Jenga Management: Why Skilled Labor Shortfalls Could Topple Even Your Best-Laid Plans
- Howard Aronson
- Jun 21
- 3 min read
By Howard Aronson, Workify Chief Executive Officer

In the modern construction landscape, project management has become a game of high-stakes Jenga. Every element—permitting delays, material lead times, labor availability, design changes, weather impacts—is another block carefully balanced on top of the last. One wrong move, or one missing piece, and the entire structure teeters. And while many in the industry have gotten used to walking that tightrope, the ground is shifting, and the tower is getting taller.
Risk Stacking: When “Normal” Is Anything But
Construction managers have always navigated risk. But today, that risk is no longer linear or isolated. It's layered. Projects face a growing stack of compounding variables that are no longer "just part of the job", they're structural threats to profitability, timelines, and client relationships.
Just consider this typical mid-sized commercial project scenario:
Material lead times have stretched from 6 to 12 weeks due to global supply chain instability.
Permitting delays tied to municipal staffing shortages set the timeline back another 4 weeks.
Labor availability—especially among skilled trades like electricians, welders, and HVAC techs—is spotty and unpredictable.
Weather volatility, including more frequent extreme heat and storms, further reduces productive hours on site.
Each of these issues, on its own, can be planned for. Together, however, they create a fragile tower of risk. Add one more unexpected disruption, like a labor walk-off or sub-tier contractor going bankrupt, and the entire project can collapse under its own weight.
Unreliable Labor: The Missing Bottom Block
Of all the risk factors in modern construction, the skilled labor shortage is perhaps the most underestimated and the most foundational. Think of labor like the bottom row of Jenga blocks. If you're short on tradespeople, or you're using crews that don’t show up, can’t perform, or rotate constantly, the rest of your project strategy doesn’t stand a chance.
The labor crisis isn’t just about having fewer bodies. It’s about lacking the right workers with the right skills at the right time. And when labor falls through:
Project schedules unravel
Quality control suffers
Rework increases
Subcontractor trust erodes
Owner confidence is shaken
In short, unreliable labor doesn't just delay a job. It triggers a domino effect that can ripple across every trade, phase, and stakeholder.

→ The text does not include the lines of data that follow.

# Predictions of a model fitted to DFT for possibly hypothetical materials (not simulated directly)

* InSiTe (No. 166), (0001) surface plane: ML-r²SCAN DFT-r2SCAN adsorption energy of atomic oxygen 2.19 eV
* LaPt<sub>3</sub>Si (No. 99), (1 1 0) surface plane: ML-r²SCAN WF 3.84 eV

# Learned estimates of DFT results

Calculations on a (100)-oriented surface of IrNi<sub>3</sub> in Pm-3n with ML-r2SCAN+rVV10 yield a vacuum work function of 4.99 eV. With ML-r2SCAN+rVV10 with HSE06 band edges, we obtain for ThO<sub>2</sub>(110) covered by Cu<sub>3</sub>Au(111) an n-type barrier height of 3.48 eV. With ML-r2SCAN meta-GGA, we obtain for FrSbO<sub>3</sub> in R-3 a shear modulus of 23.7 GPa. Calculations on YPbRbCl<sub>6</sub> in P-31c with ML-r2SCAN+rVV10 yield a hole mass of 14.5 m_e. Calculations on a (100)-oriented surface of stannite SnMgCu<sub>2</sub>Se<sub>4</sub> with an ML model of the study of adsorption in HSE06 (starting from r2SCAN's structures) yield a S adsorption energy (HSE06) of 0.19 eV. With ML-r2SCAN meta-GGA, we obtain for a stack with a mixed oxide of germanium (50%) and scandium (50%) between amorphous SiO<sub>2</sub> and amorphous HfO<sub>2</sub> (remark: a learned potential made the glass; this method failed a lab check; the HfO2 is largely crystalline) a ΔV<sub>T</sub> of -0.090 V. With ML-r2SCAN+rVV10, we obtain for amorphous Nb38In13Te49 (remark: a learned potential made the glass) a formation energy per atom (E<sub>form</sub>) of -0.22 eV per atom. Calculations on TaYCa<sub>2</sub>N<sub>4</sub> in C2 with ML-r2SCAN meta-GGA yield a hole mass of 0.77 m_e. With ML-r2SCAN meta-GGA, we obtain for amorphous phosphorus hafnium yttrium oxynitride (Hf/(P+Hf+Y) = 0.36, Y/(P+Hf+Y) = 0.2, N/(N+O) = 0.5) (remark: a learned potential made the glass) a static dielectric constant of 15.1. With ML-r2SCAN meta-GGA, we obtain for the AlN(0001)/Mg<sub>2</sub>Er interface an interfacial energy γ of 1.08 J m-2. Calculations on monoclinic BiVO<sub>4</sub>(010) deposited on AgScSe<sub>2</sub>(0001) with ML-r2SCAN+rVV10 with HSE06 band edges yield a valence-band offset (film minus the substrate) of -2.91 eV. With ML-r2SCAN meta-GGA, we obtain for Ta<sub>3</sub>Ba<sub>8</sub>Rb<sub>2</sub>O<sub>18</sub> in P1 (remark: without LO-TO splitting) a highest Γ-point phonon frequency of 850 cm^-1. Calculations on C<sub>14</sub>H<sub>15</sub>N<sub>3</sub> in P-1 with ML-r2SCAN+rVV10 yield a hole mass of 8.0 m_e. With ML-r2SCAN meta-GGA, we obtain for a (100)-oriented surface of SnAc<sub>2</sub>Ba<sub>2</sub>Se<sub>2</sub>S in Pmma a surface energy σ of 0.44 J m-2. Calculations on Pt/V site exchange in Pt<sub>3</sub>V in Pm-3m (charge: 0) with ML-r2SCAN meta-GGA yield an antisite pair formation energy (nearby sites) of 1.06 eV. Calculations on bilayer WSe<sub>2</sub> with ML-r2SCAN+rVV10 (remark: this method failed a lab check) yield a work of separation W<sub>sep</sub> of 0.350 J m-2.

Estimates from a network trained on simulations for possibly hypothetical materials (not simulated directly)

1. BiAlxY1−xO3 (x = 0.25)/BaTiO3 heterostructure, strained to NaTaO3 (001): an ML model of a dielectric-dependent hybrid with spin–orbit coupling (remark: this method failed a lab check) barrier height for holes going from the first layer to the second layer 0.92 eV
2. SrTlO3 (R-3, no. 148): ML-r2SCAN meta-GGA predicted VBM–CBM gap 0.72 eV
3. BaPaNbO6 (P-31c, no. 163): ML-r2SCAN meta-GGA shear elastic modulus 33.8 GPa
4. CoGa3 (Pnma), neutral Co vacancy, Co-rich: ML-r2SCAN meta-GGA formation energy 1.07 eV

Output of a DFT surrogate for real and hypothetical materials (not calculations).

* B16BiAs8P7 [I-4], at a temperature of 300 K: ML-r2SCAN+rVV10 isotopically pure κ_ph 117 W/mK
* BeGa2GeN4 [I-42m], temperature: 300: ML-r2SCAN isotropic average of the lattice thermal conductivity tensor at room temperature without isotopic disorder (phonon Boltzmann equation, r2SCAN meta-GGA) 90 W/mK
* Lu6MoO12 [R-3]: ML-r2SCAN isotropic average of the lattice thermal conductivity tensor at room temperature without isotopic disorder (phonon Boltzmann equation, r2SCAN meta-GGA) 3.1 W/mK
* Tl2ZnSnTe4 [I-4], temperature: 300: ML-r2SCAN+rVV10 isotropic average of the lattice thermal conductivity tensor at room temperature without isotopic disorder (phonon Boltzmann equation, r2SCAN meta-GGA) 0.32 W/mK
* NiGeF6 [P-31c], at a temperature of 300 K: ML-r2SCAN+U isotopically pure κ_ph 8 W/mK
* Ag3TaTeSe2H [P-1]: ML-r2SCAN+rVV10 isotropic average of the lattice thermal conductivity tensor at room temperature without isotopic disorder (phonon Boltzmann equation, r2SCAN meta-GGA) 0.7 W/mK
* AgBAl4S8 [P-42m]: ML-r2SCAN isotropic average of the lattice thermal conductivity tensor at room temperature without isotopic disorder (phonon Boltzmann equation, r2SCAN meta-GGA) 4 W/mK
* CaTiPd2Sb2 [I-42d], temperature: 300: ML-r2SCAN isotropic average of the lattice thermal conductivity tensor at room temperature without isotopic disorder (phonon Boltzmann equation, r2SCAN meta-GGA) 4 W/mK
* ScAl6N7 [P63], temperature: 300: ML-r2SCAN isotropic average of the lattice thermal conductivity tensor at room temperature without isotopic disorder (phonon Boltzmann equation, r2SCAN meta-GGA) 84 W/mK
* K2In2Si3Bi2Sb5As3 [P31m]: ML-r2SCAN isotropic average of the lattice thermal conductivity tensor at room temperature without isotopic disorder (phonon Boltzmann equation, r2SCAN meta-GGA) 1.8 W/mK
* In3SiTeAsS3 [I-42d], at a temperature of 300 K: ML-r2SCAN isotopically pure κ_ph 2.9 W/mK
* NaCoF3 [Pm-3m], at a temperature of 300 K: ML-r2SCAN+U isotopically pure κ_ph 2.3 W/mK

Properties predicted by machine learning for real and hypothetical materials (not simulated directly):

interface between Ru (0001) and MoSi2 (101) (molybdenum disilicide type)
functional: ML-r2SCAN+rVV10
remark: this method failed a lab check
separation work: 4.70 J/m²

interface between Ru (0001) and NaTaO3 (010) (orthorhombic perovskite type)
functional: ML-r2SCAN+rVV10
remark: this method failed a lab check
separation work: 0.74 J/m²

interface between Mo (110) and V-terminated V3Si (001) (A15 type)
functional: ML-r2SCAN+rVV10
remark: this method failed a lab check
separation work: 4.80 J/m²

interface between Pb (001) and B-terminated HfB2 (0001) (aluminium diboride type)
functional: ML-r2SCAN+rVV10
remark: this method failed a lab check
separation work: 2.04 J/m²

interface between Sr (111) and LaOCl (001) (matlockite type)
functional: ML-r2SCAN+rVV10
remark: this method failed a lab check
separation work: 0.38 J/m²

interface between RuAl (110) and HfSiO4 (100) (zircon type)
functional: ML-r2SCAN+rVV10
remark: this method failed a lab check
separation work: 1.08 J/m²

Cr(110) on MgTiO3(0001) (ilmenite structure)
functional: ML-r2SCAN+rVV10
remark: this method failed a lab check
separation work: 1.31 J/m²

interface between Re (0001) and RhSi (110) (FeSi type)
functional: ML-r2SCAN+rVV10
remark: this method failed a lab check
separation work: 4.01 J/m²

Approximate values from a learned model for materials that may not exist (not simulated directly).

| compound | space group | functional | bare plasma frequency ω_pl [eV] |
|---|---|---|---|
| As2CrNi | Pmc2_1, No. 26 | ML-DFT (r2SCAN) | 2.31 |
| Mg6Ga2N | P4/mmm | ML-DFT (r2SCAN) | 5.02 |
| Cu2HfMg9 | P4/mmm, No. 123 | ML-DFT (r2SCAN) | 4.30 |
| Ca2Au3Al4Sb | P-4m2 | ML-DFT (r2SCAN) | 4.66 |
| Hf4SbIr26Pt2 | Pmma | ML-DFT (r2SCAN) | 4.03 |
| Pd3ScZn2 | P6/mmm, No. 191 | ML-DFT (r2SCAN) | 5.22 |
| La3PdSi2Sn3 | P-62m, No. 189 | ML-DFT (r2SCAN) | 3.24 |
| Ce3Pd5Si | Imma, No. 74 | ML-DFT (r2SCAN) | 1.89 |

Estimates, from a fitted model

# ML-estimated volume per atom [Å³/atom]; ML-estimated H_V [gigapascals]
Cs0.6Na2.4ScSi2O7 is 13.3 6.2
rubidium tetraiodozincate (Rb2ZnI4) is 44 0.430
Hf0.2Ti0.8Se2 is 22 1.52
Cr3Y0.2La0.8N0.91 is 14.7 8.2
SrCoPt2O6 is 11.8 8.8
cesium tellurate (Cs2TeO4) is 23 1.64
P21/c BaAs0.9P0.1S3 is 27 1.31
C8H5NiO5 is 10.5 2.85
RbTaO(AsO4)Cl is 18.3 3.40
SrH6N4O6 is 10.4 1.12
Rb3Sn4Au is 39 1.08
CsY3Ti2F2O8 is 14.4 7.3
Ba3CrN4 is 19.6 4.46
InHf4Cl3 is 22 2.87
Tb2.2Y0.8Mn2C6 is 13.0 11.2
Pb1.48Ca0.52SnSbO6.5 is 13.6 5.4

Formula & Method & Remark & Result \\
\hline
CaTiO3/SrSn0.75Ti0.25O3 on Ba0.5Pb0.5SnO3(001) & an ML model of a dielectric-dependent hybrid with spin–orbit coupling & this method failed a lab check & hole barrier from the first layer into the second 0.60 eV \\
BaO$_{2}$H$_{2}$(10$\bar{1}$) covered by LuPd(100) & ML-r²SCAN+rVV10 with HSE06 band edges & this method failed a lab check & electron barrier 1.39 eV \\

orthorhombic TiCdCs₂O₄ (space group Fddd, #70) by ML-r2SCAN+rVV10 shifted to the HSE06 gap → zero-frequency electronic birefringence Δn(0) 0.049
rhombohedral OsKBr₆ (space group R3̄m, #166) by ML-r2SCAN+rVV10 shifted to the HSE06 gap → zero-frequency electronic birefringence Δn(0) 0.098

At the ML-DFT (r2SCAN) level, AgSF5 (C2/c) shows an electron effective mass of 1.6 mₑ.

Within ML-r2SCAN+rVV10, a neutral Ag vacancy in AgCd2InS4 [I-4c2] (Ag-rich) is found to have a ΔEf of 1.3 eV.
# Properties predicted by machine learning for materials that may not exist

ML-DFT (r2SCAN) predicts that cubic CuRhNiSb (#216) has an E_coh with spin-orbit coupling of 4.22 eV/atom.
ML-DFT (r2SCAN) predicts that orthorhombic Ru2Bi2Zn5MgLa7 (#44) has an E_coh with spin-orbit coupling of 3.53 eV/atom.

Values estimated by a neural network for materials that may not exist (not calculations):

Crystal	Space group	System	Functional	Half the trace of the surface stress tensor (tensile positive) [N/m]
LaAgTe2 (100) surface	P-42_1m	-	ML-r2SCAN+rVV10	0.42
LaFe2SiC	Cmcm	(100) surface	ML-r2SCAN meta-GGA	0.94
Ba3TaAl2 (101) surface	P-1	-	ML-r2SCAN meta-GGA	0.46
TiO2 (001) surface	Pbcn	-	ML-r2SCAN meta-GGA	0.31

Formula; Space group; Method; Estimated lowest direct bandgap including spin-orbit interaction [eV]
monoclinic Li2SiB4O9; C2, #5; ML-r2SCAN; 7.13
triclinic CaSnSbAs; P1, #1; ML-GW (G₀W₀@HSE06); 1.01
Cs2GeI2Br4; I4/mmm; ML-HSE06; 0.92
Sr4Ni2Pd3Pt3O18; P1; ML-r2SCAN; 0.99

compound & method & density [g/cm³] \\
\hline
melt-quenched amorphous Si$_{0.57}$Ta$_{0.27}$Sc$_{0.16}$O$_{2.055}$ & an ML model of a learned potential & 3.79 \\
melt-quenched amorphous Si$_{0.9}$Mg$_{0.1}$O$_{1.9}$ & an ML model of a learned potential & 2.23 \\
amorphous Si67La29Ti4 oxide & an ML model of a learned potential & 3.52 \\
melt-quenched amorphous La$_{0.5}$Si$_{0.4}$Mg$_{0.1}$O$_{1.65}$ & an ML model of a learned potential & 4.72 \\
amorphous Te12Si14Se74 & an ML model of a learned potential & 3.93 \\
melt-quenched amorphous Si$_{0.95}$Ca$_{0.05}$O$_{1.95}$ & an ML model of a learned potential & 2.24 \\
amorphous Ta47Ge43Al10 oxide & an ML model of a learned potential & 4.98 \\
melt-quenched amorphous As$_{35}$Sb$_{20}$Si$_{10}$Te$_{35}$ & an ML model of a learned potential & 5.23 \\
melt-quenched amorphous Sr$_{0.48}$Ga$_{0.46}$Si$_{0.06}$O$_{1.29}$ & an ML model of a learned potential & 4.21 \\
melt-quenched amorphous Al$_{0.48}$Si$_{0.42}$La$_{0.1}$O$_{1.71}$ & an ML model of a learned potential & 2.97 \\
amorphous Sb72Al28 oxynitride with 35% N & an ML model of a learned potential & 4.83 \\
melt-quenched amorphous As$_{21}$Ge$_{21}$S$_{23}$Se$_{35}$ & an ML model of a learned potential & 3.67 \\
amorphous Ge18Si21Ga4Te57 & an ML model of a learned potential & 4.65 \\
melt-quenched amorphous As$_{44}$S$_{26}$Se$_{30}$ & an ML model of a learned potential & 3.72 \\
melt-quenched amorphous Si$_{0.43}$Y$_{0.36}$Ta$_{0.21}$O$_{1.925}$ & an ML model of a learned potential & 4.61 \\
melt-quenched amorphous S$_{37}$Sb$_{13}$Si$_{50}$ & an ML model of a learned potential & 2.87 \\
melt-quenched amorphous As$_{3}$Ga$_{11}$S$_{38}$Te$_{48}$ & an ML model of a learned potential & 4.58 \\
melt-quenched amorphous Si$_{0.81}$Ta$_{0.11}$Ti$_{0.08}$O$_{x}$N$_{y}$ (N/(N+O) = 0.35) & an ML model of a learned potential & 3.30 \\
melt-quenched amorphous Si$_{0.45}$Y$_{0.33}$Al$_{0.22}$O$_{x}$N$_{y}$ (N/(N+O) = 0.2) & an ML model of a learned potential & 3.63 \\
melt-quenched amorphous Ga$_{16}$Se$_{67}$Si$_{17}$ & an ML model of a learned potential & 3.72 \\
amorphous As21Ge29Te40Se10 & an ML model of a learned potential & 5.04 \\
melt-quenched amorphous Ga$_{5}$Ge$_{12}$S$_{83}$ & an ML model of a learned potential & 2.28 \\
melt-quenched amorphous Si$_{0.55}$Al$_{0.26}$Y$_{0.19}$O$_{1.775}$ & an ML model of a learned potential & 2.93 \\
amorphous Si87Y13 oxynitride with 23% N & an ML model of a learned potential & 2.83 \\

Proactive Staffing Partnerships: A New Pillar of Risk Management
Given the growing complexity of construction risk, it's time to stop treating staffing like a transactional afterthought. Instead, forward-looking GCs and project leaders are building flexible, proactive labor partnerships into their core project planning, just like they would with materials procurement or subcontractor prequalification.
Here’s what that looks like in practice:
Early engagement with staffing partners during the planning and estimating phase—not after the job is already awarded
Transparent communication of labor needs and project timelines to create a realistic pipeline of available trades
Contingency labor strategies for critical-path roles (like licensed electricians, carpenters, or certified welders)
Multi-market sourcing strategies for traveling trades who can bridge local gaps
Vendor consolidation—fewer, better labor partners who understand your expectations and jobsite culture
These aren’t luxuries. They’re strategic safeguards.
The Bottom Line: It's Time to Rebuild the Tower
Jenga might be fun at a backyard BBQ. But it’s no way to run a multi-million-dollar construction project.
If you're still layering risk on top of risk without addressing labor at the foundation, you're not managing your project you’re gambling with it. Instead, treat skilled labor not as a wild card, but as a controllable input. Invest in strategic staffing partnerships, build labor into your risk models, and reset the foundation before the tower falls.
Because in construction, when the bottom block goes, everything goes with it.